GitLab Duo Agent Platform Learning Curve: The GitLab Duo Agent Platform was new and required mastering YAML-based agent configuration, flow orchestration patterns, and tool integration specifics.

Evidence Synthesis Complexity: Combining information from three different data sources into coherent narratives required careful prompt engineering to ensure the agent could correlate commits with related issues and connect CI failures to code changes.

Pattern Recognition Implementation: Identifying development patterns from git data required understanding software engineering workflows and translating them into AI-recognizable patterns.

Accomplishments that we're proud of

Technical Innovation: Built entirely within GitLab ecosystem with no external API dependencies, demonstrating creative use of GitLab Duo Agent Platform.

Three-Agent Methodology: Developed a parallel investigation approach that provides comprehensive coverage across git history, issues/MRs, and CI failures.

Pattern Recognition: Successfully implemented identification for common development workflows like scaffold-then-fix, incremental refactoring, and bug-driven development.

Evidence-Based Responses: Every conclusion is backed by specific commits, issues, or pipeline data, ensuring credibility and accuracy.

Problem-Solving Achievement: Turned API credit limitation into a strength by building natively, making the solution more accessible and cost-effective.

Real Developer Impact: Solved a genuine problem that every developer experiences, transforming hours of manual investigation into instant AI-powered explanations.

What we learned

Native Integration Trumps External APIs: Building within GitLab eliminated dependencies and provided superior data access compared to external AI APIs.

Three-Agent Methodology Works: Parallel investigation across multiple data sources provides comprehensive coverage that sequential analysis misses.

Persona-Driven AI Matters: Giving the agent a clear "digital archaeologist" persona significantly improves response quality and consistency.

Constraints Drive Innovation: Limitations often lead to more elegant solutions - the API credit constraint forced a better architectural approach.

Evidence-Based AI is Crucial: Every conclusion must be backed by specific data for credibility in technical explanations.

Hackathon Requirements Are Features: Mandatory constraints can become competitive advantages when approached creatively.
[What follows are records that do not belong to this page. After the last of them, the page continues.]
DFT results

PBEsol ΔSCF on HSE06 geometries run on HfO2 on Si(001) with an interfacial SiO2 layer, Si atom (bonded to 2 O at 1.63 to 1.64 Å and 2 Si at 2.32 to 2.37 Å; 4.1 Å from the defect's centre; 0.6 Å into the Si from the Si/SiO2 interface at the channel's upper face) at interstitial H (charge -1; 2.2 Å into the amorphous SiO2 from the Si/SiO2 interface at the channel's upper face) in a stack (remark: atoms' shifts narrowly missed their lab check; one small model of the interface; includes a wider rearrangement of the stack; the frozen core made Si's shifts 12% too large in test molecules) finished: Si 2p binding energy shift with respect to the same atom without the defect = 0.03 eV, initial-state term of ΔEB(Si 2p) relative to the same atom in the defect-free model = 0.04 eV, final-state relaxation contribution to the Si 2p BE shift vs. the same atom with no defect = -0.01 eV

Within DFT-LDA, ordered BeSe0.5S0.5 in P-4m2 is found to have an energy of mixing from BeSe and BeS in the F-43m structure of 14.15 meV/atom.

According to r²SCAN on r²SCAN+rVV10 geometries, an O atom (bonded to Ru; accepting an H bond from O; one of 2 alike) of intact adsorbed RuO4 on hydroxyl-covered monoclinic ZrO2(-111) with a bridging OH density of 4.5 × 10¹⁴ cm⁻² (θ = 0.75 nm⁻²) (remark: a bond of the surface opens) has a Bader effective charge of oxygen in the ground state of -0.61 e and a highest minus lowest initial-state O 1s core-level shift (CLS) among like atoms of 0.21 eV.
According to PBEsol + non-self-consistent spin-orbit coupling on rescaled r²SCAN geometries, a free-standing 0.41 nm thick (11-20) film of Ru (P63/mmc) (3 atomic layers, 300 K, current along [1-100]) (remark: not checked against measurements; functionals differ widely on its moments) has a ballistic conductance per unit width at E − EF = -0.2 eV of 3.12 G₀/nm, a ballistic conductance per unit width at E − EF = -0.1 eV of 4.32 G₀/nm, a ballistic conductance per unit width at E − EF = +0.1 eV of 6.06 G₀/nm and a ballistic conductance per unit width at E − EF = +0.2 eV of 6.94 G₀/nm.
According to rev-vdW-DF2, HfN(100) slab with Hf/N termination and an adsorbed layer of Hf atoms (cell cross-section 1.03 nm^2) (remark: lies above a mixture of thinner and denser layers in rev-vdW-DF2; the program warned about an electronic state) has a WF at 10.7 per nm² of 4.14 eV and an average net Bader charge on each adsorbate at 10.7 nm^-2 of 0.19 e.
According to harmonic transition-state theory on optB88-vdW//rev-vdW-DF2, RhCl2* dissociation to RhCl* + Cl* on Si/Rh(111) with 15.9 Si atoms/nm² (cell cross-section 1.01 nm^2) (remark: the same calculation in rev-vdW-DF2 missed its lab check on clean surfaces' barriers) has a log10 of the reverse reaction rate per site in s⁻¹ at unit coverages and 300 °C of 9.9.
According to DFT (r2SCAN), an O atom (bonded to 1 In, 1 Ga and 1 Zn; to 2 In and 1 Ga without the defect; 2.52 Å from the defect) at an O vacancy (charge +2; the missing O was bonded to 1 In and 3 Zn; nearest metals Zn at 1.9 Å, Zn at 2.1 Å, In at 2.6 Å, Zn at 2.9 Å and Ga at 3.3 Å) in a-InGaZnO4 (cooling rate 270 K/ps) (remark: not checked against measurements; a learned potential made the glass; includes a lasting rearrangement of the glass; without the cell's charged background, about 0.2 eV higher per unit of positive charge; with the core hole its sign may differ) has an O 1s XPS binding energy shift (initial-state approximation) referenced to the mean of all O sites in the defect-free film of -0.04 eV and an initial-state contribution to the O 1s binding energy shift, referenced to the same atom with no defect present of -0.26 eV.
According to DFT (r2SCAN), a Zn atom (neighbours O at 1.93, 2.02, 2.02 and 2.03 Å; nearest metal Zn at 2.93 Å; 3.92 Å from the defect) at interstitial H (charge +1; as a hydroxyl; nearest metals Zn at 2.3 Å, In at 2.5 Å, Zn at 2.6 Å, In at 2.7 Å and Zn at 3.2 Å) in amorphous 1:1:2 indium-gallium-zinc oxide (remark: not checked against measurements; a learned potential made the glass; without the cell's charged background, about 0.2 eV higher per unit of positive charge; with the core hole its sign may differ) has a Zn 1s XPS binding energy shift (initial-state approximation) referenced to the mean of all Zn sites in the defect-free film of -0.10 eV and an initial-state contribution to the Zn 1s binding energy shift, referenced to the same atom with no defect present of -0.57 eV.
At the r²SCAN+rVV10 on r²SCAN geometries level, an extra Sr atom in hydrogenated amorphous silicon nitride (SiN:H) with 20% H (mean over cells' lowest sites) (remark: not checked against measurements; the glass is a bond-switching model; the guest binds to a flaw of the glass in some cells; a charge between them is left out, as it didn't stay on the guest) shows an ε(+2/0) − Ev of 1.69 eV.
According to r²SCAN+rVV10//rev-vdW-DF2, the dissociation of cyclo[C(CH3)(SiH)CHCHCHCH]* into cyclo[C(CH3)(Si)CHCHCHCH]* and H* on the Si-terminated PtSi(011) surface (axes b < a < c) (remark: not checked against measurements) has a ΔE_rxn (species adsorbed separately) of -0.36 eV.
According to HSE06 + Boltzmann transport with a constant mean free path, full-Heusler ScNi2Sn (r2SCAN lattice parameters and atomic positions) (remark: not checked against measurements) has a transverse Lorentz-force magnetoresistance Δρ/ρ (mean over three axes, B × MFP = 100 T nm) of 0.91 %, a transverse Lorentz-force magnetoresistance Δρ/ρ (mean over three axes, B × MFP = 1000 T nm) of 29 %, an orbital LMR at B × MFP = 100 T nm (mean of three axes) of 0.62 % and an orbital LMR at B × MFP = 1000 T nm (mean of three axes) of 19 %.
According to r²SCAN+rVV10, Sc-doped m-Hf0.5Zr0.5O2 (P21/c), 6.25 cat% Sc, with 1.56% compensating O vacancies (epitaxially strained to the (111) plane of the polar phase at 0% biaxial strain, in its own lowest-energy orientation, single Hf15Zr15Sc2O63 SQS) (remark: not checked against measurements; the monoclinic phase is strongly distorted) has a calculated band gap Eg (counting any defect levels) of 4.21 eV.
At the optB88-vdW//rev-vdW-DF2 level, H2O(a) → OH(a) + H(a) on Si-terminated t-MoSi2(112) predosed to a coverage of 14.5 O atoms/nm² (cell cross-section 1.24 nm^2) (remark: the same calculation in rev-vdW-DF2 missed its lab check on clean surfaces' barriers; the layer has a lower arrangement that the search missed; the barrier may be too high, as the path starts above the reactants' lowest state; the surface itself rearranges; the layer rearranges into a higher form than its reference, and a lower one may exist; may include a further rebuilding of the surface) shows a change in apparent activation energy relative to the clean surface, both measured from the gas phase of 0.19 eV.
At the DFT (r2SCAN) level, an In atom (bonded to 6 O; to 5 O without the defect; 2.70 Å from the defect) at interstitial H (charge +1; as a hydroxyl; nearest metals Ga at 2.4 Å, Zn at 2.6 Å, In at 2.7 Å, Ga at 2.8 Å and In at 2.9 Å) in amorphous In-Ga-Zn oxide (In:Ga:Zn = 2:2:1) (remark: not checked against measurements; a learned potential made the glass; without the cell's charged background, about 0.2 eV higher per unit of positive charge; with the core hole its sign may differ) shows an In 1s XPS binding energy shift (initial-state approximation) referenced to the mean of all In sites in the defect-free film of 0.09 eV and an initial-state contribution to the In 1s binding energy shift, referenced to the same atom with no defect present of 0.31 eV.
According to ωB97M-V/SMD//B3LYP-D4, the third transition state in the aqueous cleavage of the Si-O bond of Si(OH)F2-OSiH3 (a cluster model of SiO2) by F⁻ with NH4⁺ (3 further explicit waters, etchant at 1 mol/L, its parts already together, associative path; at this point: 3 H transfers) has a Wiberg bond index (WBI) for the Si-O bond to the departing group of 0.47, an IAO charge on the central Si atom of 1.91 e and a charge of the departing O atom in the intrinsic atomic orbital basis of -0.99 e.
According to RPBE, pseudomorphic W on V(110) (remark: the same calculation in r2SCAN+rVV10 missed its lab check on wetting) has a differential formation energy per atom of monolayer 1, unstrained bulk metal reference (wetting if negative) of 0.17 eV, a layer 2 addition energy per atom, relative to the equilibrium bulk metal of 0.27 eV, a layer 3 addition energy per atom, relative to the equilibrium bulk metal of 0.23 eV, an energy per unit area to cover the bare substrate with one monolayer taken from the bulk metal of 0.43 J/m^2, a first-layer binding energy per atom with respect to isolated gas-phase atoms (positive if bound) of 7.48 eV and a first-monolayer subsurface energy relative to the surface overlayer, per atom (negative if burial is favoured) of -0.08 eV.
At the ωB97M-V//ωB97X-D3(BJ) level, gaseous SbMe3 (name: trimethylantimony) (remark: not checked against measurements) shows an IP_vert of 8.37 eV and an adiabatic ionization energy of 7.86 eV.
At the r²SCAN+rVV10 level, 6L WS2 (AbA/BcB/CaC/AbA/BcB/CaC) (anion positions in capital letters, lowest atomic plane first) (remark: not checked against measurements) shows an average electrostatic potential at the atoms of layer 2 relative to those of layer 1 (layers numbered from the bottom) of -46.4 mV, a sheet density of electrons donated by layer 1 to layer 2 above of 1.64 ×10¹² cm⁻², an average electrostatic potential at the atoms of layer 3 relative to those of layer 2 (layers numbered from the bottom) of -54.9 mV, a sheet density of electrons donated by layer 2 to layer 3 above of 1.69 ×10¹² cm⁻², an average electrostatic potential at the atoms of layer 4 relative to those of layer 3 (layers numbered from the bottom) of -55.3 mV and a sheet density of electrons donated by layer 3 to layer 4 above of 1.70 ×10¹² cm⁻².
At the DD-PBE0 level, oxygen vacancy in amorphous In–Zn–O (In:Zn = 1:2) (156-atom cell, configuration 7, Fermi energy at the conduction band edge, ½O2 reference) (remark: a learned potential made the glass; not checked against measurements; corrected for the glass's own relaxation) shows a formation energy of the most favorable site in the +2 charge state of 1.99 eV and a formation energy of the most favorable site in the 0 charge state of 2.71 eV.
According to HSE06-D3(BJ)//r²SCAN+rVV10, the reaction O-H* + MoO2Cl2 → O-MoO2Cl* + HCl at a full inhibitor layer of ethanol (bound by EtOH + OH* → C2H5O* + H2O; 4.1 per nm²), less one molecule per cell, on non-crystalline TiO2 with 4.1 surface OH groups per square nanometer (simulation cell cross-section 1.46 nm²) (remark: not checked against measurements; one patch of a glass that a learned potential made) has an E(separated products) − E(separated reactants) of 0.18 eV.
At the r²SCAN+rVV10 level, one HCl molecule in Si36O75H6 model of amorphous SiO2 with a 1:6 OH-to-Si ratio (energetically preferred site in one glass model, centered 2.79 Å from the nearest atom of the unperturbed network, closest approach H–O at 1.69 Å, guest at rest) (remark: the glass is a bond-switching model) shows a net charge of the molecule from Bader analysis of -0.02 e, a bond length r of the molecule of 1.318 Å, a greatest distance moved by any atom of the glass of 0.66 Å and a glass strain energy of 0.08 eV.
At the PBEsol on HSE06 geometries level, an O vacancy (charge 0; 4.2 Å into the amorphous HfO2 from the interface; nearest its centre are Hf at 2.0 Å, Hf at 2.1 Å and Hf at 2.3 Å) in a stack of HfO2/Si(001) (remark: atoms' shifts narrowly missed their lab check; one small model of the interface) shows a change in initial-state O 1s binding energy caused by the defect at one atom 3.5 Å from its centre of -0.05 eV, a change in initial-state O 1s binding energy caused by the defect at one atom 3.7 Å from its centre of 0.01 eV and a change in initial-state O 1s binding energy caused by the defect at one atom 3.9 Å from its centre of 0.07 eV.
At the scalar-relativistic LDA level, a neutral V atom interacting with a neutral Lu atom in vacuum (most stable electronic state found, E = 0 for the dissociated atoms) (remark: not checked against measurements) shows a pair potential V(r) at r = 0.7 Å of 613.5 eV, a pair potential V(r) at r = 0.8 Å of 348.8 eV, a pair potential V(r) at r = 0.9 Å of 201.2 eV, a pair potential V(r) at r = 1 Å of 119.0 eV, a pair potential V(r) at r = 1.1 Å of 71.87 eV and a pair potential V(r) at r = 1.2 Å of 43.53 eV.
According to RPBE-D3//r²SCAN+rVV10, HBr on the clean rutile SnO2(110) surface (coverage 0.78 per nm², reacted: split into Br (on Sn) and H (on O), 1 Br-H bond opened) (remark: not checked against measurements; depends on the slab's thickness) has an E_ads for reactive adsorption from the gas phase (negative if exothermic) of -2.19 eV.
According to r²SCAN+rVV10, the reaction O-H* + AlMe2Cl → O-AlMeCl* + CH4 (first ligand exchange) on hydroxylated (001) surface of monoclinic HfO2, bearing 7.6 bridging OH groups per square nanometre (periodic surface cell, 1.06 nm²) (remark: not checked against measurements) has an adsorption energy before reaction (negative if bound) of -2.28 eV, an E(separated products) − E(separated reactants) of -3.90 eV, a ΔE_rxn from the separated reactants to the adsorbed products, prior to desorption of -4.18 eV and an energy of desorption of the gaseous product of 0.28 eV.
At the PBEsol on HSE06 geometries level, a regular As-As bond with added H (charge +1; 1.4 Å into the In0.5Ga0.5As from the interface; nearest its centre are H at 0.6 Å, As at 1.9 Å and As at 2.3 Å) in a stack of Al2O3 film on the As-terminated In0.5Ga0.5As(001) substrate (remark: atoms' shifts narrowly missed their lab check; one small model of the interface; the alloy is an ordered stand-in) shows a change in initial-state O 1s binding energy caused by the defect at one atom 4.1 Å from its centre of 0.15 eV, a change in initial-state O 1s binding energy caused by the defect at one atom 4.3 Å from its centre of 0.22 eV, a change in initial-state O 1s binding energy caused by the defect at one atom 4.7 Å from its centre of 0.20 eV, a change in initial-state As 3d binding energy caused by the defect at one atom 4.8 Å from its centre of 0.91 eV, a change in initial-state Al 2p binding energy caused by the defect at one atom 5.2 Å from its centre of 0.16 eV and a change in initial-state Al 2p binding energy caused by the defect at one atom 6.0 Å from its centre of 0.27 eV.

What's next for CodeBase Archaeologist

Version 2.0 Features: Multi-repository analysis for cross-project dependency tracing, team pattern recognition to identify team-specific workflows, automated documentation generation, IDE integrations for VS Code and JetBrains, and performance metrics with codebase health scoring.

Enterprise Capabilities: Compliance analysis for SOC2 and GDPR impact tracing, security audit trail documentation, cost analysis with technical debt quantification, and onboarding assistant for new developer orientation.
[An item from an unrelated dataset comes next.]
First-principles data

| crystal | functional | interface energy [J/m²] |
|---|---|---|
| GdSi₂ contact on ZnS(110) | r²SCAN | -0.90 |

Platform Expansion: Beyond GitLab to GitHub integration, multi-language code analysis support, custom pattern definition for teams, and RESTful API for integration with other development tools.

Community & Open Source: Pattern library for community-contributed development patterns, agent marketplace for sharing custom agents, academic partnerships for software engineering research, and training programs for codebase investigation best practices.

The vision is to make Codebase Archaeologist an indispensable tool for software development teams, preserving institutional knowledge and making codebase understanding accessible to everyone - from junior developers to senior architects.